Robotic Arm Forward Dynamics Learning Using Deep Q-Networks and Proximal Policy Optimization

This project involves developing advanced models for learning the forward dynamics of a robotic arm using reinforcement learning algorithms, specifically Deep Q-Networks (DQN) and Proximal Policy Optimization (PPO). The objective is to accurately predict the future states of a 2-link robotic arm based on applied torques and current states.

Key Features:
Deep Q-Learning (DQN) Implementation:
- Designed and implemented a Q-network to approximate Q-values for discrete actions. The network consists of three fully connected layers. Implemented a replay buffer to store and sample experience tuples for training.
- Developed a method to convert discrete actions to continuous actions suitable for the arm environment.
- Created a training loop to optimize the Q-network using experience replay and target network updates. Trained the network over multiple episodes, periodically updating the target network and saving model checkpoints.
- Evaluated the trained DQN model in the arm environment, assessing its accuracy in predicting the arm's future states.
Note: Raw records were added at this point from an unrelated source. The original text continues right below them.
Predictions of a model fitted to DFT (not calculations)

ML-DFT-r2SCAN run on Tm3AlS6 in R3 finished: bulk modulus = 84 GPa
ML-DFT-r2SCAN run on NdCuZnAs₂ in P3m1, trigonal finished: m_e* = 0.33 mₑ
ML-r²SCAN+rVV10 run on CrI₃ homobilayer (remark: this method failed a lab check) finished: W_sep = 0.212 J m⁻²
ML-DFT-r2SCAN run on Ta₅As₄/Si(110) interface finished: interfacial energy γ = 1.15 J m⁻²
ML-r²SCAN+rVV10 run on Cd₅Te₄Se in P3m1, trigonal, V_Cd× defect, Cd-rich finished: defect formation energy = 2.56 eV
ML-DFT-r2SCAN run on Sc₃Mn₉AlInMo₂ in Pm, monoclinic finished: ω_p = 1.36 eV
ML-DFT-r2SCAN run on La₂Ir₃FeHg₄ in P4̄m2, tetragonal finished: ω_p = 2.62 eV
ML-DFT-r2SCAN run on amorphous 61.1SiO₂·22.2Al₂O₃·16.7Y₂O₃ (remark: a learned potential made the glass) finished: energy of formation = -3.20 eV per atom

Machine-learning estimates for materials that may not exist (not first-principles results).

| crystal | symmetry | theory | volume-normalized absorption cross section of a small nanosphere in water (700–1350 nm) [μm²/μm³] |
|---|---|---|---|
| AsScSn2 | Cmcm | ML-r2SCAN | 3.76 |
| SrIrAl4Sn2 | R-3m, No. 166 | ML-r2SCAN | 5.83 |
| Y2TiMn4Ni2Ir20 | P4/mmm, No. 123 | ML-r2SCAN | 2.99 |
| Ta4TiP | I422 | ML-r2SCAN | 4.30 |
| Sr3AuGe3 | Imm2, No. 44 | ML-r2SCAN | 6.71 |
| YPd4Sn3 | Pm | ML-r2SCAN | 5.07 |
| V5Ta3 | P4/mmm, No. 123 | ML-r2SCAN | 5.35 |
| Ag2Au7Mo2 | Immm, No. 71 | ML-r2SCAN | 3.88 |
| Ca3AgAl3B2 | P-62m, No. 189 | ML-r2SCAN | 5.60 |
| Zr2Ru5ZnSi2 | P4/mbm, No. 127 | ML-r2SCAN | 3.97 |
| LaPtAu | Pmma, No. 51 | ML-r2SCAN | 7.25 |
| MgLaPt4Si2 | Amm2, No. 38 | ML-r2SCAN | 6.06 |
| Y8SiP3S4 | P1 | ML-r2SCAN | 22.5 |
| Y2RhAu | P4/mmm, No. 123 | ML-r2SCAN | 7.38 |
| Ti6Ru6OsAl | R-3m | ML-r2SCAN | 2.39 |
| Ba5La6Zr2Mn9O32 | P-3c1 | ML-r2SCAN+U | 13.0 |
| YSc2Zn | Immm, No. 71 | ML-r2SCAN | 6.92 |
| Li3Ge2P | Imma, No. 74 | ML-r2SCAN | 6.28 |
| CaAg4Zn8 | P63mc, No. 186 | ML-r2SCAN | 2.27 |
| ZrPdSn2 | Pmmn, No. 59 | ML-r2SCAN | 4.71 |
| Pd4CuPt | C2/m, No. 12 | ML-r2SCAN | 2.75 |
| LaNiIrIn | P-6m2 | ML-r2SCAN | 5.31 |
| AlZnGaPt10Rh15 | Pmm2, No. 25 | ML-r2SCAN | 2.06 |
| CaMgPt2Si2 | P-6m2 | ML-r2SCAN | 4.39 |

Proximal Policy Optimization (PPO) Implementation:
- Utilized Stable-Baselines3 to create parallel environments, enhancing training efficiency.
- Implemented PPO using the provided MlpPolicy from Stable-Baselines3. Trained the PPO model over a specified number of timesteps, saving the model checkpoint at the end.
- Tested the trained PPO model in the arm environment, evaluating its performance in predicting the forward dynamics of the robotic arm.